Each of these rules was followed. When USS Essex was commissioned into the Navy in early January, 1943, the US Navy had received all it had wanted. The carrier was able to carry up to a hundred planes, and, due to a aircraft lift to the port side of the flight deck, she was able to recover her planes while storing them in the hangar, and likewise for launching.  

    The ships were also highly survivable. During the two years the Essex class saw service in the Pacific, none of them was sunk, not even under the worst circumstances. This includes the devastation of USS Franklin, hit by two bombs off Okinawa in March 1945, during the preparations for the landing there. She suffered horrible fires aft, destroying planes and exploding "friendly" bombs. With 724 dead and 265 wounded, the carrier's captain was given permission to abandon the ship, but refused and saved Franklin. Bunker Hill, Admiral Marc Mitscher's flagship, was hit by two Kamikazes in May, 1945, and survived as well, with 389 dead or missing, and 264 wounded.
This may be to a great part attributed to the reluctance of the crews to let their ships die, but also to the rugged construction inherent in this class.  

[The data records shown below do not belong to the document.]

{"compound": "Ba0.5Sr0.5Sn0.25Ge0.75O3/strontium zirconate heterojunction, strained to PrScO3 (001)", "method": "an ML model of a dielectric-dependent hybrid with spin–orbit coupling", "remark": "this method failed a lab check", "electron barrier from the first layer into the second [eV]": 3.4}
{"compound": "Ba0.5Pb0.5HfO3/CaSnO3 on Ba0.5Pb0.5SnO3(001)", "method": "an ML model of a dielectric-dependent hybrid with spin–orbit coupling", "remark": "this method failed a lab check", "electron barrier from the first layer into the second [eV]": -1.0}
{"compound": "KNbxSb1−xO3 (x = 0.5)/lead titanate heterojunction, strained to LaInO3 (001)", "method": "an ML model of a dielectric-dependent hybrid with spin–orbit coupling", "remark": "this method failed a lab check", "electron barrier from the first layer into the second [eV]": -0.5}
{"compound": "BaxPb1−xSnO3 (x = 0.5)/potassium niobate heterojunction, strained to GdScO3 (001)", "method": "an ML model of a dielectric-dependent hybrid with spin–orbit coupling", "remark": "this method failed a lab check", "electron barrier from the first layer into the second [eV]": -0.4}
{"compound": "KTaxNb1−xO3 (x = 0.75)/lead metagermanate heterojunction, strained to LaScO3 (001)", "method": "an ML model of a dielectric-dependent hybrid with spin–orbit coupling", "remark": "this method failed a lab check", "electron barrier from the first layer into the second [eV]": -1.6}
{"compound": "LaxBi1−xScO3 (x = 0.5)/calcium stannate heterojunction, strained to BiScO3 (001)", "method": "an ML model of a dielectric-dependent hybrid with spin–orbit coupling", "remark": "this method failed a lab check", "electron barrier from the first layer into the second [eV]": -0.7}
{"compound": "BaHfxTi1−xO3 (x = 0.75)/lead hafnate heterojunction, strained to SrSnO3 (001)", "method": "an ML model of a dielectric-dependent hybrid with spin–orbit coupling", "remark": "this method failed a lab check", "electron barrier from the first layer into the second [eV]": -0.1}
{"compound": "β-(AlxGa1−x)2O3 (x = 0.125)/β-Al0.75In0.5Ga0.75O3 heterojunction, strained to β-Al0.5Ga1.5O3 (010)", "method": "an ML model of a dielectric-dependent hybrid with spin–orbit coupling", "remark": "this method failed a lab check", "electron barrier from the first layer into the second [eV]": -0.4}
{"compound": "calcium hafnate/LaAlxSc1−xO3 (x = 0.5) heterojunction, strained to SrHfO3 (001)", "method": "an ML model of a dielectric-dependent hybrid with spin–orbit coupling", "remark": "this method failed a lab check", "electron barrier from the first layer into the second [eV]": 0.0}
{"compound": "PbHf0.5Ge0.5O3/YInO3 on KTaO3(001)", "method": "an ML model of a dielectric-dependent hybrid with spin–orbit coupling", "remark": "this method failed a lab check", "electron barrier from the first layer into the second [eV]": 1.2}
{"compound": "β-Al0.75In0.25GaO3/β-Al0.5In0.5GaO3 on β-Ga2O3(001)", "method": "an ML model of a dielectric-dependent hybrid with spin–orbit coupling", "remark": "this method failed a lab check", "electron barrier from the first layer into the second [eV]": -0.5}
{"compound": "silver tantalate/calcium hafnate heterojunction, strained to GdScO3 (001)", "method": "an ML model of a dielectric-dependent hybrid with spin–orbit coupling", "remark": "this method failed a lab check", "electron barrier from the first layer into the second [eV]": 2.5}
{"compound": "bismuth indate/PbSnxTi1−xO3 (x = 0.25) heterojunction, strained to Ba0.5Pb0.5Zr0.5Ge0.5O3 (001)", "method": "an ML model of a dielectric-dependent hybrid with spin–orbit coupling", "remark": "this method failed a lab check", "electron barrier from the first layer into the second [eV]": -0.8}
{"compound": "Ba0.5Sr0.5Zr0.25Ti0.75O3/KNbxSb1−xO3 (x = 0.5) heterojunction, strained to K0.5Ag0.5TaO3 (001)", "method": "an ML model of a dielectric-dependent hybrid with spin–orbit coupling", "remark": "this method failed a lab check", "electron barrier from the first layer into the second [eV]": 0.6}
{"compound": "BaZrxTi1−xO3 (x = 0.75)/K0.5Na0.5Ta0.5Nb0.5O3 heterojunction, strained to SrTiO3 (001)", "method": "an ML model of a dielectric-dependent hybrid with spin–orbit coupling", "remark": "this method failed a lab check", "electron barrier from the first layer into the second [eV]": -0.8}
{"compound": "CaHfO3/NaNb0.75Sb0.25O3 on CaHfO3(001)", "method": "an ML model of a dielectric-dependent hybrid with spin–orbit coupling", "remark": "this method failed a lab check", "electron barrier from the first layer into the second [eV]": -3.0}
{"compound": "YxBi1−xScO3 (x = 0.5)/KTaxNb1−xO3 (x = 0.75) heterojunction, strained to SrTiO3 (001)", "method": "an ML model of a dielectric-dependent hybrid with spin–orbit coupling", "remark": "this method failed a lab check", "electron barrier from the first layer into the second [eV]": -1.8}
{"compound": "β-(AlxGa1−x)2O3 (x = 0.625)/β-Al0.5In0.25Ga1.25O3 heterojunction, strained to β-Al0.25In0.5Ga1.25O3 (010)", "method": "an ML model of a dielectric-dependent hybrid with spin–orbit coupling", "remark": "this method failed a lab check", "electron barrier from the first layer into the second [eV]": -0.9}
{"compound": "β-(InxGa1−x)2O3 (x = 0.25)/β-(AlxGa1−x)2O3 (x = 0.125) heterojunction, strained to β-In0.5Ga1.5O3 (001)", "method": "an ML model of a dielectric-dependent hybrid with spin–orbit coupling", "remark": "this method failed a lab check", "electron barrier from the first layer into the second [eV]": 0.3}
{"compound": "PbZrxTi1−xO3 (x = 0.75)/lanthanum scandate heterojunction, strained to SrTiO3 (001)", "method": "an ML model of a dielectric-dependent hybrid with spin–orbit coupling", "remark": "this method failed a lab check", "electron barrier from the first layer into the second [eV]": 2.2}
{"compound": "BaxSr1−xTiO3 (x = 0.5)/SrTixGe1−xO3 (x = 0.75) heterojunction, strained to La0.5Bi0.5ScO3 (001)", "method": "an ML model of a dielectric-dependent hybrid with spin–orbit coupling", "remark": "this method failed a lab check", "electron barrier from the first layer into the second [eV]": 0.2}
{"compound": "β-Al0.25In0.25Ga1.5O3/β-Al1.25Ga0.75O3 on β-Ga2O3(001)", "method": "an ML model of a dielectric-dependent hybrid with spin–orbit coupling", "remark": "this method failed a lab check", "electron barrier from the first layer into the second [eV]": 1.1}
{"compound": "Sr0.5Pb0.5Zr0.25Ti0.75O3/CaHf0.5Ti0.5O3 on SrTiO3(001)", "method": "an ML model of a dielectric-dependent hybrid with spin–orbit coupling", "remark": "this method failed a lab check", "electron barrier from the first layer into the second [eV]": 1.0}
{"compound": "LaAlxIn1−xO3 (x = 0.25)/LaxBi1−xScO3 (x = 0.5) heterojunction, strained to NaTaO3 (001)", "method": "an ML model of a dielectric-dependent hybrid with spin–orbit coupling", "remark": "this method failed a lab check", "electron barrier from the first layer into the second [eV]": -1.1}
{"compound": "lead titanate/barium titanate heterojunction, strained to AgNbO3 (001)", "method": "an ML model of a dielectric-dependent hybrid with spin–orbit coupling", "remark": "this method failed a lab check", "electron barrier from the first layer into the second [eV]": -0.1}
{"compound": "β-(InxGa1−x)2O3 (x = 0.125)/β-Al1.25In0.5Ga0.25O3 heterojunction, strained to β-AlIn0.25Ga0.75O3 (001)", "method": "an ML model of a dielectric-dependent hybrid with spin–orbit coupling", "remark": "this method failed a lab check", "electron barrier from the first layer into the second [eV]": 0.6}
{"compound": "lead titanate/barium stannate heterojunction, strained to La0.5Bi0.5AlO3 (001)", "method": "an ML model of a dielectric-dependent hybrid with spin–orbit coupling", "remark": "this method failed a lab check", "electron barrier from the first layer into the second [eV]": -0.3}
{"compound": "potassium niobate/LaAlxLu1−xO3 (x = 0.75) heterojunction, strained to YLuO3 (001)", "method": "an ML model of a dielectric-dependent hybrid with spin–orbit coupling", "remark": "this method failed a lab check", "electron barrier from the first layer into the second [eV]": 3.2}
{"compound": "β-Al0.25In0.25Ga1.5O3/β-Al0.75In0.5Ga0.75O3 heterojunction, strained to β-In0.25Ga1.75O3 (001)", "method": "an ML model of a dielectric-dependent hybrid with spin–orbit coupling", "remark": "this method failed a lab check", "electron barrier from the first layer into the second [eV]": 0.1}
{"compound": "Sr0.5Pb0.5Zr0.75Hf0.25O3/potassium tantalate heterojunction, strained to NaNbO3 (001)", "method": "an ML model of a dielectric-dependent hybrid with spin–orbit coupling", "remark": "this method failed a lab check", "electron barrier from the first layer into the second [eV]": -1.3}
{"compound": "SrxCa1−xTiO3 (x = 0.5)/Ca0.5Pb0.5Sn0.25Ti0.75O3 heterojunction, strained to SrTiO3 (001)", "method": "an ML model of a dielectric-dependent hybrid with spin–orbit coupling", "remark": "this method failed a lab check", "electron barrier from the first layer into the second [eV]": 0.0}
{"compound": "BiAlxSc1−xO3 (x = 0.75)/lanthanum aluminate heterojunction, strained to LaGaO3 (001)", "method": "an ML model of a dielectric-dependent hybrid with spin–orbit coupling", "remark": "this method failed a lab check", "electron barrier from the first layer into the second [eV]": 1.6}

Output of a DFT surrogate for real and hypothetical materials (not first-principles results)

We ran ML-r2SCAN+rVV10 on glassy Si0.56N0.39O0.05 (ρ = 2.589 g/cm³) (remark: a learned potential made the glass) and found that its formation energy is -0.83 eV/atom.
We ran ML-r2SCAN+rVV10 on glassy Al0.41Si0.35P0.24O1.915 (remark: a learned potential made the glass) and found that its formation energy is -2.89 eV/atom.
When amorphous Ge2S79Se19 is calculated with ML-r2SCAN+rVV10 (remark: a learned potential made the glass), the formation energy is 0.06 eV/atom.
We ran ML-DFT (r2SCAN) on glassy Ni0.39Ta0.04Si0.57 (remark: a learned potential made the glass) and found that its formation energy is -0.18 eV/atom.
When a-Co0.65Al0.15La0.13Zr0.07 is calculated with ML-DFT (r2SCAN) (remark: a learned potential made the glass), the formation energy is -0.06 eV/atom.
When glassy Ge0.18Se0.32S0.5 is calculated with ML-r2SCAN+rVV10 (remark: a learned potential made the glass), the formation energy is -0.09 eV/atom.
When glassy Ge0.05Sb0.26Te0.43S0.26 is calculated with ML-r2SCAN+rVV10 (remark: a learned potential made the glass), the formation energy is -0.07 eV/atom.
We ran ML-r2SCAN+rVV10 on amorphous Ta56Ge27Zn12Al5 oxide (remark: a learned potential made the glass) and found that its formation energy is -2.59 eV/atom.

    The Essex class saw heavy service in the Pacific, beginning with the occupation of the Gilbert Islands in Mid-1943, and the second carrier raid on Rabaul, with Essex, Bunker Hill and the light carrier Independence. Throughout the war, the Essex class was the spearhead of all Central Pacific operations, and temporarily supported the South Pacific thrust of General Mac Arthur. Planes from these carriers were responsible for the decimation of Japanese air units in the Marianas, the Philippines, Formosa, and eventually Japan itself. With these carriers, the US Navy build up what was called the "Air Navy", and with these carriers, the US Navy became the most powerful navy in the world.  
The Essex class was also highly adaptable to modern technologies, and although not important in the World War 2 context, the Essex class was to receive steel and angled flight decks to permit operation of jet fighters. The service of these great ships was
welcome addition to the US Forces in Korea and in Vietnam.
The last Essex was scrapped in 1989.